Reflection in C# is beyond powerful. Similar to C++ in which nothing is actually private, the same is true of C#. Reflection provides objects (of type Type) that describe assemblies, modules, and types.
Note: Reflection is designed to examine and instantiate types in an assembly - and building new types at runtime.
Once you obtain a Type, there are many ways you can discover information about the members of that type. You can find out about all the type's members by calling the Type.GetMembers method, which obtains an array of MemberInfo objects describing each of the members of the current type.
/// <summary>
/// Gets an instance of a type using whatever constructor it can find.
/// </summary>
/// <param name="type">The type</param>
/// <returns>An object instance of type or null</returns>
public static object CreateInstance(this Type type)
{
if (type == null) { return null; }
object obj = null;
try
{
// just try for a default constructor
obj = Activator.CreateInstance(type);
}
catch {
// ignored
}
if (obj != null) { return obj; }
try
{
// Everything has to have a parameter-less constructor somewhere
obj = type.GetConstructor(
BindingFlags.NonPublic | BindingFlags.Instance, // binding flag bit-mask
null, // binder
Type.EmptyTypes, // what the constructor should look like
null // constructor parameter processing information
).Invoke(null);
}
catch
{
// Ignored
}
return obj;
}
/// <summary>
/// Gets the type from a string
/// </summary>
/// <param name="fulllyQualifiedName">Name of the fully qualified.</param>
/// <returns>A type or null</returns>
public static Type GetType(string fulllyQualifiedName)
{
Type type = null;
try
{
type = Type.GetType(fulllyQualifiedName);
}
catch
{
// Ignored
}
if (type != null) { return type; }
foreach (var asm in AppDomain.CurrentDomain.GetAssemblies())
{
try
{
type = asm.GetType(fulllyQualifiedName);
if (type != null) { return type; }
}
catch
{
// Ignored
}
}
foreach (var asm in AppDomain.CurrentDomain.GetAssemblies())
{
try
{
type = asm.GetTypes().FirstOrDefault(t => t.FullName.Equals(fulllyQualifiedName));
if (type != null) { return type; }
}
catch
{
// Ignored
}
}
foreach (var asm in AppDomain.CurrentDomain.GetAssemblies())
{
try
{
type = asm.GetTypes().FirstOrDefault(t => t.Name.Equals(fulllyQualifiedName));
if (type != null) { return type; }
}
catch
{
// Ignored
}
}
return type;
}
/// <summary>
/// Gets the methods defined by the class
/// </summary>
/// <param name="t">The type</param>
/// <returns>A collection of method information</returns>
public static IEnumerable<MethodInfo> GetClassDefinedMethods(this Type t)

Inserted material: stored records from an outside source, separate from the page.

Calculated properties

Q: What does DFT-LDA give for CuNi (Pmma, #51) (remark: doubtful)?
A: The density of states within about 0.4 eV of the Fermi energy is 1.098 states/eV per atom.

Q: What does HSE06@PBE give for Ga5AlP6 (C222) (-1.2% biaxial strain in the (001) plane)?
A: The calculated bandgap energy is 2.2 eV.

Task: estimate the EAM (force field) result for Co5NiPd (Cm, #8) (+1% isotropic strain within the (001) plane).
Answer: volume per atom 12 Å^3/atom

Task: estimate the DFT (PBEsol) result for CuPt-ordered GaAlAs2 (R3m) (+2.4% uniaxial strain along [0001]).
Answer: mean ε_trans -0.466 %

Task: estimate the DFT (PBEsol) result for Al2AsIn2Sb3 (Pmm2, #25) (-0.8% isotropic strain within the (100) plane).
Answer: conduction-band effective mass 0.05 m_e

Task: estimate the LDA (VWN) result for 1T-cobalt ditelluride.
Answer: D(EF) 0.517 states/eV per atom and average electron speed at the Fermi level 5.663 10⁵ m/s

Q: What does PET-OMat-S (machine-learned potential) give for Fe3MnPt2 (P4/mmm, #123)?
A: The compression modulus is 229 GPa.

Task: estimate the HSE06 hybrid DFT result for zirconium disulfide (ZrS2) (Pca21, #29).
Answer: calculated minimum direct energy gap 1.997 eV

Q: What does DFT-LDA give for Pb2S6SnTi (Fm-3m, #225) (remark: doubtful: it includes the strain energy of another functional's geometry)?
A: The energy relative to the Pmm2 phase is 186.7 meV per atom.

Q: What does DFT-LDA give for O6Sn2TiZr (Pmm2, #25) (remark: doubtful: the result may have an error that comes from the set-up or the analysis)?
A: The conduction-band effective mass is 0.50 m_e.

As measured, SnSe2 (P-3m1) has a band gap of 1.21 eV (300 K, piezoreflectance).
Task: estimate the PBEsol0 result for CdI2-type tin diselenide.
Answer: calculated bandgap energy 1.5 eV

Task: estimate the DFT-LDA result for CoCuMoNi (I-4m2, #119) (shear strain of +1.5% between the [110] and [001] directions).
Answer: density of states within about 0.2 eV of the Fermi energy 0.804 states/eV per atom and average electron speed at the Fermi level 2.768 10⁵ m/s

Task: estimate the revTPSS result for CaCu2La2O6 (I4/mmm, #139).
Answer: density of states within about 0.4 eV of the Fermi energy 0.148 states/eV per atom

Task: estimate the DFT (PBEsol) result for a 2D slab of BiS3Sb (remark: doubtful).
Answer: ionization energy 6.1 eV

Task: estimate the HSE06 hybrid DFT result for BaBe3O4 (P-62c, #190) (in the unit cell of SrBe3O4).
Answer: calculated bandgap energy 6.0 eV

Q: What does PET-MAD-S 1.6 (machine-learned potential) give for rock salt silicon carbide (Fm-3m, #225)?
A: The energy relative to the Cm phase is -179.3 meV per atom.

Q: What does PBE+D3(BJ) give for Hf3S5Se (P3m1, #156)?
A: The volume per atom is 22 Å^3/atom.

Task: estimate the LAK result for C4NbVW2 (Pmm2, #25) (under 5 GPa).
Answer: density of states within about 0.2 eV of the Fermi energy 0.629 states/eV per atom

Task: estimate the rev-vdW-DF2 result for SnTi (P63/mmc, #194).
Answer: lowest zone-center optical phonon frequency (negative if imaginary) 47.22 1/cm

Q: What does DFT (PBE) give for CoCuGe2Mn2 (P-6m2, #187) (uniaxial [1-100] strain of -0.8%)?
A: The lattice constant a is 4.090 Å, the cell length c is 5.277 Å, the D_calc is 8.152 g cm⁻³, the ⟨dNN⟩ is 2.441 Å, the shortest Mn nearest-neighbour distance is 2.600 Å and the maximum first-shell Mn–neighbour separation r_max is 2.731 Å.

Task: estimate the AM05 result for PbSi2CGe2 (P3m1).
Answer: calculated bandgap energy 0.0 eV

Task: estimate the r2SCAN meta-GGA result for CGe7 (Amm2, #38).
Answer: lattice constant a 3.834 Å, cell parameter along the b axis 7.668 Å, cell length c 10.88 Å, D_calc 5.404 g cm⁻³ and ⟨dNN⟩ 2.241 Å

Task: estimate the PBE+D3(BJ) result for trigonal Se (P3221) (-1% biaxial strain in the (0001) plane) (remark: doubtful: it relaxed to a cell whose proportions differ from the given one's by over 8%).
Answer: total energy per atom referenced to zero strain 0.577 meV per atom and direction-averaged in-plane stress σip (positive for tension) -0.330 GPa

Task: estimate the DFT (PBEsol) result for CdTiV (I4mm, #107).
Answer: ΔEf 0.1 eV atom⁻¹

Task: estimate the DFT (PBE) result for O3Se3Sr2Zr2 (Pmmm, #47) (remark: doubtful).
Answer: conduction-band effective mass 0.21 m_e

Task: estimate the r2SCAN meta-GGA result for N6SnTi5 (C2/m, #12).
Answer: ΔEf -1.4 eV atom⁻¹

As measured, GeTe (Fm-3m) has a volume of 27.27 Å³/atom (diffraction).
Task: estimate the DFT-LDA result for alpha-GeTe (R3m).
Answer: volume per atom 26 Å^3/atom

Q: What does rigid-ion Morse (force field) give for GeO8Sn3 (C2/m, #12) (uniaxial [010] strain of -0.8%)?
A: The total energy per atom referenced to zero strain is 0.859 meV per atom and the uniaxial stress (tension positive) is -3.069 GPa.

Task: estimate the WC result for AuPd (R-3m, #166) (-1.5% (10-10) biaxial strain, out-of-plane dimension fixed).
Answer: density of states within about 0.2 eV of the Fermi energy 0.641 states/eV per atom and average electron speed at the Fermi level 5.189 10⁵ m/s

Q: What does DFT (PBE) give for a 2D slab of scandium(III) telluride (Sc2Te3) (uniaxial ε = +1% along the shortest lattice translation)?
A: The orientationally averaged effective hole mass (harmonic average) is 0.175 m_e, the total energy per atom referenced to zero strain is 0.526 meV per atom and the uniaxial stress (tension positive) is 0.605 N/m.

Q: What does vdW-DF-cx give for BaHfInSi2 (Cmmm, #65)?
A: The calculated bandgap energy is 0.0 eV.

Task: estimate the DFT (PBEsol) result for a 2D slab of iron selenide (FeSe) (in-plane strain: +2%, biaxial) (remark: doubtful).
Answer: vacuum work function 4.5 eV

PBEsol predicts that CaFeOS in P21 (-2.4% biaxial strain in the (100) plane) has an atomic volume of 16.1 Å^3/atom. In experiments on unstrained CaFeOS (P63mc), the volume is 17.29 Å³/atom (293 K, diffraction).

According to DFT (r2SCAN), YNi4In in Cmmm has a L* (CIELAB colour) of 82, a colour parameter a* of 1, a b* of 6 and a chroma C* of 6.
At the DFT (r2SCAN) level, BaMg2PdAl in P4/mmm shows a L* (CIELAB colour) of 76, a colour parameter a* of -2, a b* of -5 and a chroma C* of 5.
According to DFT (r2SCAN), the calcium scandium platinum germanide Ca2ScPt3Ge4 in P-4m2 has a L* (CIELAB colour) of 77, a colour parameter a* of -3, a b* of 2 and a chroma C* of 3.
According to DFT (r2SCAN), Ba3Ag2In in Cmmm has a L* (CIELAB colour) of 68, a colour parameter a* of 5, a b* of -11 and a chroma C* of 12.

First-principles data

According to r2SCAN, triclinic Ag₃AuCd₂O₈ (space group #2) has an electron effective mass m* of 2.84 m₀.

Within r²SCAN+D4, Al4GaN5 in Immm (-3.6% biaxial strain in the (001) plane, other dimensions held) (remark: without LO-TO splitting) is found to have a highest Γ-point phonon frequency of 858 cm⁻¹.
Within TM, Hf3 Pd2 Ti1 in P4mm is found to have a volume per atom of 18.2 A^3/atom.
Ge3SeTe2 in Immm was studied in DFT (PBEsol), where its isotropic shear modulus μ (Hill approximation) equals 44.92 GPa, its Young's modulus (Voigt–Reuss–Hill average) equals 107.4 GPa, its ν (Hill average) equals 0.195, its aggregate compressional wave velocity V$_P$ equals 4.343 km/s, its polycrystalline transverse sound velocity equals 2.673 km/s and its Debye temperature Θ$_D$ from the average sound velocity equals 303.1 K.
Within PET-OMAD-S+D3(BJ) (machine-learned potential), chalcopyrite ZnGeSb$_2$ in I-42d is found to have a lowest optical phonon frequency at Γ (imaginary shown as negative) of 46.12 cm⁻¹.
Within SevenNet-l3i5 (machine-learned potential), As3 Ga3 In1 Sb1 in Amm2 is found to have a volume per atom of 26.6 A^3/atom.
half-Heusler NbIrGe was studied in HSE12s, where its computed minimum direct band gap equals 2.035 eV.
Within r2SCAN meta-GGA, Ba1 I1 N1 Sr1 in P-3m1 is found to have a CBM effective mass of 0.87 mₑ.
Sn1 V1 Zr1 in I4/mmm was studied in DFT (PBEsol), where its computed VBM–CBM gap equals 0.00 eV.
Al1 As3 Ga2 in I-4m2 was studied in DFT (PBEsol), where its volume per atom equals 22.8 A^3/atom.
Within DFT-LDA, Hg2 Se1 Te3 Zn2 in P-4m2 is found to have a lowest optical phonon frequency at Γ (imaginary shown as negative) of 19.18 cm⁻¹.
Within r2SCAN meta-GGA, Cu4 S6 Si1 Sn1 in Cm (ε$_{biax}$ = -1.2% in the (001) plane) is found to have a volume per atom of 18.4 A^3/atom.
Within DFT-LDA, Ga1 V1 in Cmcm (ε$_{biax}$ = -0.75% in the (001) plane) is found to have a computed VBM–CBM gap of 0.00 eV. Experimentally, unstrained Ga1 V1 (phase not stated) has a band gap of 0 eV (a metal, no gap).
Cd3 Pb1 Se2 Te2 in Cm was studied in HSE06 hybrid DFT, where its formation energy equals -0.49 eV per atom.
PbSc2GeO6 in R3 was studied in r2SCAN meta-GGA, where its hole conductivity effective mass (directional harmonic mean) equals 2.590 mₑ.
CaPtBN in P4/nmm was studied in HSE06 hybrid DFT, where its computed VBM–CBM gap equals 0.00 eV.
Within DFT-LDA, Y2Cu2GeSn in P-6m2 is found to have a lowest optical phonon frequency at Γ (imaginary shown as negative) of -89.66 cm⁻¹.
Within r2SCAN meta-GGA, Ba4 S3 Se1 in Pm-3m is found to have a volume per atom of 34.1 A^3/atom.
Ba2 Bi3 in Immm (ε$_{biax}$ = -2% in the (001) plane) was studied in MACE-MPA-0 (machine-learned potential), where its volume per atom equals 38.6 A^3/atom. Experimentally, unstrained Ba2 Bi3 (Immm) has a volume of 38.43 Å³/atom (293 K, diffraction).
Within r²SCAN+SOC, N2 Sn1 Ti3 in P6$_3$/mmc is found to have an average DOS within approximately ±0.4 eV of the Fermi level of 0.534 states/eV per atom.
In1 Rb1 S4 Y2 in P-6m2 was studied in HSE06 hybrid DFT, where its crystallographic density D$_x$ equals 3.959 g/cc, its mean nearest-neighbour (NN) spacing equals 2.885 angstrom, its a-axis length equals 4.020 angstrom, its lattice parameter c equals 15.18 angstrom and its average distance from the In site to its 6 nearest neighbors equals 3.235 angstrom.
Within DFT (PBEsol), Au1 Cu1 In4 in I422 is found to have a bulk elastic modulus of 78 GPa.
P4 Sn3 in P-43m was studied in PET-OMat-S (machine-learned potential), where its isotropic shear modulus μ (Hill approximation) equals 27.21 GPa, its Young's modulus (Voigt–Reuss–Hill average) equals 66.33 GPa, its elastic tensor component C$_{11}$ equals 64.41 GPa, its elastic tensor component C$_{12}$ equals 26.81 GPa, its elastic tensor component C$_{44}$ equals 34.86 GPa and its ν (Hill average) equals 0.219.
C1 N3 Nb2 Ti2 in Imm2 was studied in DFT (PBEsol), where its formation energy equals -1.39 eV per atom.
Within r²SCAN+D3(BJ), ε-InSe in P-6m2 (remark: without LO-TO splitting) is found to have a highest Γ-point phonon frequency of 229 cm⁻¹. When it is measured, the highest zone-centre phonon is 226 cm⁻¹ (Raman scattering).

First-principles data

sinoite (Si2N2O), substitutional boron on the silicon site complexed with the hydrogen interstitial (B_{Si}–H_{i}), ground-state structure at each charge state q; DFT (r2SCAN) (remark: not checked against measurements); algebraically smallest eigenvalue of Pij, the elastic dipole tensor, in the 0 charge state (positive if the crystal expands): -7.2 eV; intermediate principal elastic dipole component, charge 0 (sign convention: positive = expansive): -4.0 eV; largest eigenvalue of the defect force-dipole tensor at charge 0 (positive when the defect expands the lattice): 5.9 eV
diamond cubic Si (Fd-3m), Te on Si's site next to a vacancy of Si, in the lowest form on its migration path; DFT (PBEsol) (remark: the same calculation in r2SCAN missed its lab check); algebraically smallest eigenvalue of Pij, the elastic dipole tensor, in the 0 charge state (positive if the crystal expands): -7.3 eV; intermediate principal elastic dipole component, charge 0 (sign convention: positive = expansive): -7.3 eV; largest eigenvalue of the defect force-dipole tensor at charge 0 (positive when the defect expands the lattice): -1.0 eV
alpha-Ti, substitutional manganese (MnTi); RPBE (remark: the same calculation in PBEsol missed its lab check); P_min, lowest principal value of the elastic dipole tensor Pij (P > 0 for expansion): -2.7 eV; median of the three elastic dipole tensor eigenvalues (positive when the crystal tends to expand): -2.7 eV; maximum eigenvalue of the elastic dipole tensor Pij (positive = expansive): -2.6 eV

=> t.GetMethods(BindingFlags.Public | BindingFlags.NonPublic | BindingFlags.Instance)
.Where(m =>
// it is indeed a method
m.MemberType == MemberTypes.Method
// The type declares the method
&& m.DeclaringType == t
// Make sure it's not a method made by the compiler
&& !m.CustomAttributes.Any(c => c.AttributeType.Name == "CompilerGeneratedAttribute")
// Make sure it's not a reserved name like get_ or set_
&& !m.IsSpecialName
)
// To be safe, you can remove methods often defined on System.Object
.Where(m => !(m.Name.Equals("Equals") ||
m.Name.Equals("GetHashCode") ||
m.Name.Equals("GetType") ||
m.Name.Equals("ToString") ||
m.Name.Equals("Compare") ||
m.Name.Equals("CompareTo") ||
m.Name.Equals("Finalize") ||
m.Name.Equals("Clone") ||
m.Name.Equals("MemberwiseClone") ||
m.Name.Equals("ReferenceEquals")));
We can now experiment with the following class, which is purely private:
/// <summary>
/// A class trying to hide everything
/// </summary>
private class SecretClass {
/// <summary>
/// A private method
/// </summary>
private void RunMethod {
System.Console.WriteLine("You found me");
}
}
Now we see that we can call the class and its hidden method
var t = Extensions.GetType("SecretClass");
Assert.IsNotNull(t);
var m = t.GetClassDefinedMethods();
Assert.IsTrue(m.Count() == 1);
var o = t.CreateInstance();
var mi = m.FirstOrDefault(mi => mi.GetParameters().Length == 0);
Assert.IsNotNull(mi);
mi.Invoke(o, null); // displays "You found me"
So what can we do with this awesome power? Make Singletons of course!
/// <summary>
/// A class designed to be used by its instance
/// </summary>
class SingletonClass
{
private SingletonClass() { }
/// <summary>
/// The instance of the class
/// </summary>
public static SingletonClass Instance { get; private set; } = new SingletonClass();
/// <summary>
/// Gets or sets the identifier.
/// </summary>
public int ID { get; set; } = 1;
}
/// <summary>
/// Takes a class type and makes a singleton
/// </summary>
/// <typeparam name="T">The type to make a singleton for</typeparam>
public class Singleton<T> where T : class
{
/// <summary>
/// Gets the instance.
/// </summary>
public static T Instance { get; private set; } = typeof(T).CreateInstance() as T;
// private constructor
private Singleton()
{
}
}
Now we can test the creation of a singleton, vs the class's singleton (we see what is the same and what is different):
var i = SingletonClass.Instance;
i.ID = 3;
var i2 = Singleton<SingletonClass>.Instance;
i2.ID = 4;
var i3 = Singleton<SingletonClass>.Instance;
i3.ID = 5;
Assert.AreNotEqual(i.ID, i2.ID);
Assert.AreEqual(i3.ID, i2.ID);
The SingletonClass has a different instance than the Singleton<SingletonClass> instance. Now you can make a Singleton of any class!